Saturday, March 1, 2014

Use of Vivid Color

So many students and collectors say they love my use of color. I have been sorting through my brain about how I select subject matter with great color. One thing is my excitement level. I pick subject matter with scenes that excite me. The early morning light is intriguing to me. Brilliant color like oranges, pinks and mauves appear but this is the easy part. More subtle is the opposite cool colors like blue, purple, green. A note about green. Many artists miss out on the variety of greens. Think about it. There is red green, blue green, grey green, orange green, acid type green ( like the thalo( etc. I ask myself do these warm colors of the light offset with a nice cool mixture? Is there a clear center of interest?
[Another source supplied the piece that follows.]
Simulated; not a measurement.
{"formula": "TiS2", "space_group": "R-3m", "property": "point defect", "of": {"defect": "Cr on Ti's site"}, "method": {"name": "r²SCAN+rVV10 supercell at one k-point, searched from several starting structures in PBEsol, corrected for its size, and set against HSE06's band edges", "program": "VASP 6.6.1, with our DFT code for the band edges and the permittivity, and pydefect 0.10.1 for the correction", "known_error": "Twenty-nine levels of Ti to Cu, nearly all in tetrahedral semiconductors, were 0.2 eV from measured ones on average, but both in gaps of over 3.5 eV were 0.8 too high; formation energies were 0.5 eV off for Schottky and Frenkel pairs, nearly all in halides, and a like calculation of neutral oxygen vacancies was 0.8 eV off."}, "notes": ["Charges from +2 to −2 were calculated, in a supercell of 48 atoms whose images lie 10.1 Å apart. There, at one mean-value k-point, away from Γ, VASP relaxed 24 defect structures with PBEsol, and then, with r²SCAN+rVV10, the best at each charge that the defect held. A relaxation stops, often at its first step in the second functional, once it is predicted to gain under 4 meV more in the first or 8 meV in the second, and that gain is counted. One that runs out of steps may have up to 50 meV left. The size correction (after Kumagai and Oba) uses a static permittivity of 6 to 130 by axis.", "Where Cr has a partly filled d or f shell, its levels are less sure, since r²SCAN misplaces such a shell.", "Only the nearest neighbours are listed, so longer bonds may be left out."], "caution": "Some of these results are doubtful; see the notes after them.", "values": {"stable_charges": null, "transition_levels": null, "formation_energy_with_fermi_level_at_valence_band_top_eV": null, "formation_energy_with_fermi_level_in_mid_gap_eV": null}, "structure": {"cell": {"a": 3.41, "c": 18.91}, "sites": [["Ti", "3a", 0, 0, 0], ["S", "6c", 0, 0, 0.4076]], "relaxed_in": "r²SCAN+rVV10", "starting_structure": "a calculated one from the Materials Project"}, "ground_state": {"method": "r²SCAN+rVV10", "program": "our DFT code", "energy_above_hull_meV_per_atom": 27, "magnetic_order": "none"}, "notes_on_the_results": {"notes": ["The band edges are HSE06's, by our DFT code, 0.7 eV apart. Aligned by the mean electrostatic potential, HSE06's valence-band top lies 0.19 eV below r²SCAN+rVV10's, and its conduction-band bottom 0.31 eV above r²SCAN+rVV10's, whose gap is 0.16 eV with the supercell's settings. Unless it is said below, a deep level stays put while those edges move, so its depth changes by that edge's shift.", "The defect's levels aren't settled, since at a charge of −2 a run didn't finish or didn't settle.", "The study goes on without counting those runs of the defect, so none of the numbers below is settled. That leaves no calculated state at a charge of −2, though one there may be stable. It may lie far lower, so any formation energy below may be far too high, and any charge beyond those that were calculated is a guess. As the Fermi level rises through the gap, the defect's charge goes from 0 to −1. (0/−1) isn't settled: at a charge of 0, a further hole may well be held like the one before it, but this method can't show by how much. It isn't known whether the defect can turn positive.", "At a charge of −1, with three unpaired electrons and 90% of the atoms' spin on one Cr, it has 6 S at 2.41 Å, where Ti had 6 S at 2.42 Å.", "Formation energy, not settled: 0.21 eV with the Fermi level in mid-gap (0.54 eV or less at the valence-band top and −0.11 eV at the conduction-band bottom), under the conditions of growth that favour the defect most, with chemical potentials, counted from the elements at 0 K, of −2.38 eV for Cr and −4.11 eV for Ti, in equilibrium with solid TiS₃ from the Materials Project and solid Cr₂S₃ from the Materials Project. Where the energy is below zero, the defect would form until it had moved the Fermi level.", "These further numbers aren't settled. By r²SCAN+rVV10's own states, at +2, +1, 0 and −1, (0/−1) lies 0.35 eV inside the valence band. A carrier in a wide orbital is counted from its band edge there, and moves with it from r²SCAN to HSE06. The energy of so spread a hole depends on the cell. At its one k-point, the perfect crystal's highest filled level lies 0.51 eV below the valence-band top.", "The remaining notes are on the crystal's structure and ground state.", "The crystal's relaxation moved far from the starting structure.", "The crystal lies 27 meV per atom above another structure of this formula, one from the Materials Project in space group P-3m1.", "In r²SCAN+rVV10, a gap as narrow as this crystal's is often half the real one, or less."]}, "run_times": {"this_property": ["Our DFT code, r²SCAN single point, 2 runs (3 atoms): 5 s (196 k-points) and 6 s (722 k-points) on 4 vCPUs (AMD EPYC).", "Our DFT code, r²SCAN single point with band energies, 3 runs (3 atoms, 432 k-points): from 5 s (bands at 8 k-points) to 7 s (bands at 214 k-points) on 4 vCPUs (AMD EPYC), summing to 17 s.", "Our DFT code, HSE06 single point with band energies (3 atoms, 256 k-points, bands at 1 k-point): 15 s on 16 vCPUs (AMD EPYC).", "Our DFT code, HSE06 single point (3 atoms, 256 k-points): 9 s on 16 vCPUs (AMD EPYC).", "Our DFT code, r²SCAN DFPT Γ-point phonons, permittivity and Born charges with their ground state (3 atoms, 722 k-points, 3,136-point k-mesh for the density and further k-points of its own for the field's response): 26 s on 16 vCPUs (AMD EPYC).", "pydefect, finite-size charge corrections, 21 runs: 2 to 4 s each on 4 vCPUs, summing to 71 s.", "Its runs, timed or not, include those on the perfect crystal, and any on an element, but not those behind its hull of competing phases."]}}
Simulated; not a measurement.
{"formula": "Zr2N2Se", "space_group": "P6_3/mmc", "property": "point defect", "of": {"defect": "N on Se's site"}, "method": {"name": "HSE06 supercell at one k-point, with the atoms held where r²SCAN left them after a search in PBEsol, and corrected for its size", "program": "VASP 6.6.1, with our DFT code for the band gap and the permittivities, and pydefect 0.10.1 for the correction"}, "notes": ["Charges from +1 to −1 were calculated, in a supercell of 70 atoms whose images lie 9.7 Å apart. There, at one mean-value k-point, away from Γ, VASP relaxed nine defect structures with PBEsol, and then, with r²SCAN, the best at each charge that the defect held. A relaxation stops, often at its first step in the second functional, once it is predicted to gain under 4 meV more in the first or 8 meV in the second, and that gain is counted. One that runs out of steps may have up to 50 meV left. The size correction (after Kumagai and Oba) uses a static permittivity of 21 to 28 by axis.", "Only the nearest neighbours are listed, so longer bonds may be left out.", "A shallow level's depth isn't the hybrid's own, since the model takes its mass and permittivity from the study in r²SCAN."], "caution": "Some of these results are doubtful; see the notes after them.", "structure": {"cell": {"a": 3.653, "c": 13.259}, "sites": [["Zr", "4f", "1/3", "2/3", 0.0982], ["N", "4f", "1/3", "2/3", 0.5658], ["Se", "2b", 0, 0, 0.25]], "relaxed_in": "r²SCAN", "starting_structure": "a calculated one from the Materials Project"}, "values": {"host_band_gap_eV": 1.16, "stable_charges": [0, -1], "transition_levels": [{"charges": "0/-1", "above_valence_band_eV": 0.01, "below_conduction_band_eV": 1.14, "kind": "shallow acceptor"}]}, "ground_state": {"method": "r²SCAN", "program": "our DFT code", "energy_above_hull_meV_per_atom": 0, "magnetic_order": "none"}, "notes_on_the_results": {"notes": ["VASP then ran HSE06 on two of the defect's structures and on the perfect cell, with the atoms held. Those are the states that were stable in r²SCAN or might become so, and the hybrid hasn't tested any other charge. The valence-band top is the perfect cell's highest level, moved by r²SCAN's step from its k-point to the true top, and the gap of 1.2 eV is HSE06's by our DFT code.", "As the Fermi level rises through the gap, the defect's charge goes from 0 to −1. (0/−1) is shallow: no deeper state of its hole was found, and a hydrogen-like model with a calculated band mass of 0.47 free-electron masses binds it by roughly 0.012 eV. No positive state was found to be stable in the gap.", "Counting from the valence-band top, the study from r²SCAN's energies, in the same gap, has (0/−1) shallow, about 0.012 eV from the valence-band top by a hydrogen-like model.", "At a charge of −1, it has 3 Zr at 2.14 Å and 3 N at 2.73 Å, where Se had 6 Zr at 2.92 Å and 6 N at 3.23 Å (of which 3 Zr are now 3.67 Å away and 3 N are now 3.89 Å away), and lies 0.9 Å off the site.", "In HSE06 some of the charge is in a band at a charge of 0, so that state is left out.", "These further numbers aren't settled. A state at a charge of 0 isn't counted, since some of the charge is in a band. If it is counted, then by HSE06's own states, at 0 and −1, (0/−1) lies 0.17 eV inside the valence band. The energy of so spread a hole depends on the cell. At its one k-point, the perfect crystal's highest filled level lies 0.36 eV below the valence-band top, and the hole gains up to 0.12 eV by exchange with itself.", "The remaining notes are on the crystal's structure and ground state.", "Learned potentials relaxed some other structures of this formula and put them higher, and DFT didn't calculate them, so one may still be lower.", "At its size, the gap in r²SCAN is typically 20 to 40% too narrow, by our tests, and can be under half the real one."], "on_the_method": {"known_error": "This sort of defect wasn't checked systematically, but donors' levels deeper than 0.1 eV were 0.3 eV from measured ones on average, and anion vacancies' 0.5 eV."}}, "run_times": {"this_property": ["Our DFT code, r²SCAN single point (10 atoms, 98 k-points): 6 s on 4 vCPUs (Intel Xeon Platinum 8488C).", "Our DFT code, HSE06 single point with band energies (10 atoms, 128 k-points, bands at 1 k-point): 42 s on 16 vCPUs (Intel Xeon).", "Our DFT code, r²SCAN single point with band energies (10 atoms, 192 k-points, bands at 4 k-points): 6 s on 4 vCPUs (Intel Xeon).", "Our DFT code, r²SCAN DFPT Γ-point phonons, permittivity and Born charges with their ground state (10 atoms, 128 k-points, further k-points of its own for the field's response): 19 s on 16 vCPUs (AMD EPYC).", "pydefect, finite-size charge corrections, 12 runs: 2 to 3 s each on 4 vCPUs (AMD EPYC), summing to 29 s.", "Its runs, timed or not, include those on the perfect crystal, and the semilocal search for the defect's structures."]}}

In the example above, I think the answer is yes. Thus, it has garnered a lot of interest by buyers. I also like a good entrance or lead in. During my trip to Russia, I visited the Tetrakov where I saw many excellent Russian artists. They had strong and unusual lead in-a obvious sign that takes you into the painting like a road or river. Since I live in the desert, a path or tree might to fine. The third thing you might note is that I arrange the shadow shape to take your eye down into the focal point ( the house in light). So many of my lines are directed to the FP (focal point). Don't make it hard for the viewer-give them road maps that say come here, go there, stop and look here. The use of bright color, strong contrasts will support a FP While soft greys, muted color and little contrasts with soft edges say ignore me. You want to have both going on in your paintings. Picking great color occurs by selecting complimentaries. That is red green, blue orange, and violet-yellow. These are so stuck in my unconscious that I don't think about them anymore but if I have a light in orange then my shadow color with have tints of blue in it. Similarly, yellow light should have its complement of violet, etc. Keeping these in mind will create the vibrancy or luminosity that is in much of my painting. Always start with a under painting like burst sienna or yellow ochre. Since oils are translucent, layers of paint underneath will appear through upper coats of paint allowing for various shades and colors never even thought of.